SECTION 9. Performance Awards.
(a) Grant. The Committee shall have sole authority to determine the Participants who shall
receive a “Performance Award”, which shall consist of a right which is (i) denominated in cash or
Shares, (ii) valued, as determined by the Committee, in accordance with the achievement of such
Performance Goals during such Performance Periods as the Committee shall establish, and
(iii) payable at such time and in such form as the Committee shall determine.

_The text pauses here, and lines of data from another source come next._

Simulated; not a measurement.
{"formula": "Pd7Cu2Au3", "space_group": "Fmmm", "property": "Bader charges", "method": {"name": "r²SCAN, with Bader's analysis of the density", "program": "our DFT code", "known_error": "In our tests on over 100 crystals, our DFT code's and VASP's mean charges of an element differed by 0.01 e in the median, and by about 0.3 e at most, in perchlorates, where our DFT code's match a calculation with all the electrons."}, "notes": ["Sites are numbered by element in the order of the structure's list, and are given only where an element's atoms differ by 0.05 e or more.", "A Bader charge is not an oxidation state: in a salt it's usually smaller, and in an alloy it also counts how the atoms share the space.", "Our own script averages the atoms' charges, and gives any maximum of the density on a bond between two like atoms of a non-metal or metalloid to those atoms.", "Electrons between the atoms, as in an electride, count as an atom's unless the density has a maximum there.", "The values leave out spin–orbit coupling."], "structure": {"cell": {"a": 5.494, "b": 7.981, "c": 16.474}, "sites": [["Pd", "4a", 0, 0, 0], ["Pd", "8f", 0.25, 0.25, 0.25], ["Pd", "16j", 0.25, 0.25, 0.0852], ["Cu", "8i", 0, 0, 0.3338], ["Au", "4b", 0, 0, 0.5], ["Au", "8i", 0, 0, 0.1695]], "relaxed_in": "r²SCAN", "starting_structure": "a calculated one from the Alexandria database"}, "values": {"mean_charges_e": {"Pd": -0.01, "Cu": 0.38, "Au": -0.22}, "charges_of_unlike_sites_e": {"Pd1": 0.04, "Pd2": -0.04, "Pd3": -0.01}, "mean_basin_volumes_Å3": {"Pd": 15.1, "Cu": 11.2, "Au": 17.4}}, "ground_state": {"method": "r²SCAN", "program": "our DFT code", "energy_above_hull_meV_per_atom": 11, "magnetic_order": "none"}, "run_times": {"this_property": ["Our DFT code, r²SCAN single point with Bader charges (12 atoms, 495 k-points): 67 s on 4 vCPUs (AMD EPYC)."]}}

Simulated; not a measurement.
{"formula": "RbKGa3", "space_group": "I4/mmm", "property": "effective masses", "method": {"name": "r²SCAN without spin–orbit coupling or phonons, as the bare bands' conductivity masses, averaged over each edge's carriers at 300 K", "program": "The DFT code and BoltzTraP2 26.3.1", "known_error": "In our tests against HSE06 with spin–orbit coupling, r²SCAN's mean masses were 8% off for the electrons of 12 semiconductors and 13% off for the holes of nine, which were mostly too light."}, "notes": ["A carrier's mass is the harmonic mean over directions.", "The distance to the next band is the least at one k-point, among the states within 0.1 eV of the edge.", "Coordinates of k are in the reciprocal axes of the conventional cell."], "caution": "The crystal's structure or ground state is in some doubt; see the notes after the results.", "structure": {"cell": {"a": 6.127, "c": 15.174}, "sites": [["Rb", "4e", 0, 0, 0.3884], ["K", "4d", 0, 0.5, 0.25], ["Ga", "4e", 0, 0, 0.1345], ["Ga", "8i", 0.2933, 0, 0]], "relaxed_in": "r²SCAN", "starting_structure": "a calculated one from the Open Quantum Materials Database"}, "values": {"electron_mass_mₑ": 0.3, "electron_masses_by_direction_mₑ": {"in the ab plane": 0.32, "along c": 0.28}, "electron_density_of_states_mass_mₑ": 0.79, "effective_density_of_conduction_states_at_300_K_per_cm3": 1.8e+19, "conduction_bottom_at": "near k = (0.4, 0.4, 1)", "distance_to_the_next_conduction_band_eV": 0.65, "hole_mass_mₑ": 0.96, "hole_masses_by_direction_mₑ": {"in the ab plane": 0.97, "along c": 0.94}, "hole_density_of_states_mass_mₑ": 3.3, "effective_density_of_valence_states_at_300_K_per_cm3": 1.5e+20, "valence_top_at": "near k = (0.36, 0.36, 0)", "distance_to_the_next_valence_band_eV": 0.28}, "ground_state": {"method": "r²SCAN", "program": "dft", "energy_above_hull_meV_per_atom": 2, "magnetic_order": "none"}, "notes_on_the_results": {"notes": ["The remaining notes are on the crystal's structure and ground state.", "In r²SCAN, a gap as narrow as this crystal's is often half the real one, or less."]}, "run_times": {"this_property": ["r²SCAN single point with band energies, 2 runs (10 atoms, 75 k-points): 7 s (bands at 1 k-point) and 18 s (bands at 27 k-points) on 4 vCPUs.", "r²SCAN single point with band energies, 5 runs (10 atoms, 75 k-points): from 8 s (bands at 247 k-points) to 40 s (bands at 320 k-points) on 16 vCPUs, summing to 2.0 min.", "BoltzTraP2, band interpolation and Boltzmann transport (10 atoms, 5 bands, 648 irreducible k-points): 11 s on 4 vCPUs (Intel Xeon).", "Together these used 34 vCPU-minutes."]}}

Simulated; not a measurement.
{"formula": "TiVCl6", "space_group": "P-31m", "property": "magnetic ground state among collinear orders", "method": {"name": "r²SCAN+U+rVV10 (U = 1.4 eV on Ti and 1 eV on V)", "program": "dft", "known_error": "On oxides and halides with a U in our tests, it told rightly whether a magnet has a net moment or is an antiferromagnet in 158 of 184, missed measured ordered moments by 0.3 μB on average, and gave an order to 10 of 11 that really have none. Its competing phases and elements may have used any of our builds. Put on one zero, their energies agreed within 0.13 meV per atom in nine of ten, but about one magnetic run in fifty ended in another state."}, "notes": ["The moments are spins alone, and a site's is that within a sphere whose radius is about 0.4 of its atom's shortest bond.", "In our tests on five chlorides and bromides, the gap in r²SCAN with a U was up to 1.5 eV too narrow."], "caution": "Some of these results are doubtful; see the notes after them.", "values": {"magnetic_order": "antiferromagnetic", "kind_of_order_is_decided_in_this_method": true, "net_moment_μB_per_formula_unit": 0.0, "site_moments_μB": {"V": [2.23, -2.23]}, "list_of_orders": [{"order": "the ground state's order (spins opposed in all of the V–V pairs at 5.93 Å and none at 6.14 Å)", "energy_meV_per_magnetic_atom": -6.8}, {"order": "spins opposed in all of the V–V pairs at 5.93 Å and 1/3 at 6.14 Å", "energy_meV_per_magnetic_atom": -3.3}, {"order": "spins opposed in all of the V–V pairs at 5.93 Å and 2/3 at 6.14 Å", "energy_meV_per_magnetic_atom": -3.1}, {"order": "parallel spins (0.4 μB on Ti)", "energy_meV_per_magnetic_atom": 0}, {"order": "Ti opposed to V (spins opposed in all of the Ti–V pairs at 2.96 Å, none of the V–V pairs at 5.93 Å, none of the Ti–Ti pairs at 6.14 Å and none of the V–V pairs at 6.14 Å) (0.6 μB on Ti and 1.7 μB on V)", "energy_meV_per_magnetic_atom": 292}]}, "structure": {"cell": {"a": 6.128, "c": 5.93}, "sites": [["Ti", "1a", 0, 0, 0], ["V", "1b", 0, 0, 0.5], ["Cl", "6k", 0.3082, 0, 0.2403]], "relaxed_in": "r²SCAN+U+rVV10 (U = 1.4 eV on Ti and 1 eV on V)", "starting_structure": "a calculated one from the Open Quantum Materials Database"}, "ground_state": {"method": "r²SCAN+U+rVV10", "program": "dft", "energy_above_hull_meV_per_atom": 32}, "notes_on_the_results": {"notes": ["By their coarse meshes of k-points, the list's energies can be several meV off.", "Spins are opposed in all of the V–V pairs at 5.93 Å and in none at 6.13 Å. The spins form alternating (001) layers, 5.9 Å apart.", "This is the lowest state found from eight collinear starts. The list's distances and energies, per V, are from rougher runs with fewer k-points, on the structure relaxed from parallel spins. With the two compared states relaxed and with the full k-points, this state lies 7.8 meV per V below parallel spins. The list leaves out further states, from +0.1 up. In the list, the state at +292 is a metal.", "The electrons with a U may settle in several states, and this is the lowest that a search found in this cell."]}}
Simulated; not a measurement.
{"formula": "Sc3Hf4N8", "space_group": "C2/m", "property": "electric field gradients and quadrupole couplings", "method": {"name": "r²SCAN", "program": "dft", "known_error": "In our tests on 74 crystals, 83 quadrupole couplings of various elements lay typically 10% from the measured ones, and within 25% four times in five, though small ones can be far off."}, "notes": ["The gradients are for atoms at rest. Vzz is the tensor's principal value of largest size. A coupling is the size of eQVzz/h, for the isotope's tabulated quadrupole moment Q (Stone, IAEA, INDC(NDS)-0833, 2021). A site's number counts its element's sites in the structure's order.", "Spin–orbit coupling is left out, which can move the gradients at and beside Hf. In our tests it moved some heavy elements' by next to nothing, and Bi's in Bi₂Se₃ by over half."], "caution": "Some of these results are doubtful; see the notes after them.", "structure": {"cell": {"a": 8.934, "b": 8.999, "c": 6.357, "beta": 134.62}, "sites": [["Sc", "2a", 0, 0, 0], ["Sc", "4e", 0.25, 0.25, 0], ["Hf", "2b", 0, 0.5, 0], ["Hf", "2d", 0, 0.5, 0.5], ["Hf", "4f", 0.25, 0.25, 0.5], ["N", "4g", 0, 0.2516, 0], ["N", "4h", 0, 0.26, 0.5], ["N", "4i", 0.2604, 0, 0.5052], ["N", "4i", 0.2661, 0, 0.0247]], "relaxed_in": "r²SCAN", "starting_structure": "a calculated one from the Alexandria database"}, "values": {"sites": {"Sc1": {"Vzz_1e21_V_per_m2": -1.26, "asymmetry": 0.15, "Vzz_axis": "towards a neighbouring N", "isotope": "45Sc", "quadrupole_coupling_size_MHz": 6.7, "highest_NQR_line_MHz": 1.43}, "Sc2": {"Vzz_1e21_V_per_m2": -0.85, "asymmetry": 0.14, "Vzz_axis": "at 85° to its shortest bond (to N)", "isotope": "45Sc", "quadrupole_coupling_size_MHz": 4.52, "highest_NQR_line_MHz": 0.966}, "Hf1": {"Vzz_1e21_V_per_m2": -12.5, "asymmetry": 0.31, "isotope": "177Hf", "quadrupole_coupling_size_MHz": 1015, "highest_NQR_line_MHz": 215}, "Hf2": {"Vzz_1e21_V_per_m2": -4.62, "asymmetry": 0.7, "isotope": "177Hf", "quadrupole_coupling_size_MHz": 377, "highest_NQR_line_MHz": 76.5}, "Hf3": {"Vzz_1e21_V_per_m2": -8.88, "asymmetry": 0.9, "isotope": "177Hf", "quadrupole_coupling_size_MHz": 723, "highest_NQR_line_MHz": 142}, "N1": {"Vzz_1e21_V_per_m2": -0.54, "asymmetry": 1.0, "isotope": "14N", "quadrupole_coupling_size_MHz": 0.266, "highest_NQR_line_MHz": 0.266}, "N2": {"Vzz_1e21_V_per_m2": -1.63, "asymmetry": 0.22, "isotope": "14N", "quadrupole_coupling_size_MHz": 0.807, "highest_NQR_line_MHz": 0.649}, "N3": {"Vzz_1e21_V_per_m2": -1.9, "asymmetry": 0.0, "isotope": "14N", "quadrupole_coupling_size_MHz": 0.941, "highest_NQR_line_MHz": 0.706}, "N4": {"Vzz_1e21_V_per_m2": -1.56, "asymmetry": 0.25, "isotope": "14N", "quadrupole_coupling_size_MHz": 0.77, "highest_NQR_line_MHz": 0.626}}}, "ground_state": {"method": "r²SCAN", "program": "dft", "energy_above_hull_meV_per_atom": 79, "magnetic_order": "none"}, "notes_on_the_results": {"notes": ["At Hf1, Hf2, Hf3, N1, N2, N3 and N4, a coarser mesh of k-points may change the gradient by up to a quarter, or by 0.04 × 10²¹ V/m² where it is small.", "Where the asymmetry is near 1, Vzz's sign and axis say little."]}, "run_times": {"this_property": ["r²SCAN single point with electric field gradients, 2 runs (15 atoms): 24 s (10×10×10 k-mesh) and 28 s (8×8×8 k-mesh) on 16 vCPUs (AMD EPYC)."]}}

(b) Terms and Conditions. Subject to the terms of the Plan and any applicable Award
Agreement, the Committee shall determine the Performance Goals to be achieved during any
Performance Period, the length of any Performance Period, the amount of any Performance Award
and the amount and kind of any payment or transfer to be made pursuant to any Performance
Award.
(c) Payment of Performance Awards. Performance Awards may be paid in a lump sum or in
installments following the close of the Performance Period as set forth in the Award Agreement on
the date of grant.
SECTION 10. Other Stock-Based Awards. The Committee shall have authority to grant to
Participants an “Other Stock-Based Award”, which shall consist of any right which is (i) not an
Award described in Sections 6 through 9 above, and (ii) an Award of Shares or an Award
denominated or payable in, valued in whole or in part by reference to, or otherwise based on or
related to, Shares (including, without limitation, securities convertible into Shares), as deemed by
the Committee to be consistent with the purposes of the Plan; provided that any such rights must
comply, to the extent deemed desirable by the Committee, with Rule 16b-3 and applicable law.
Subject to the terms of the Plan and any applicable Award Agreement, the Committee shall
determine the terms and conditions of any such Other Stock-Based Award, including the price, if
any, at which securities may be purchased pursuant to any Other Stock-Based Award granted
under this Plan.
SECTION 11. Performance Compensation Awards.
(a) General. The Committee shall have the authority, at the time of grant of any Award
described in Sections 6 through 10 (other than Options and Stock Appreciation Rights), to
designate such Award as a Performance Compensation Award in order to qualify such Award as
“performance-based compensation” under Section 162(m) of the Code.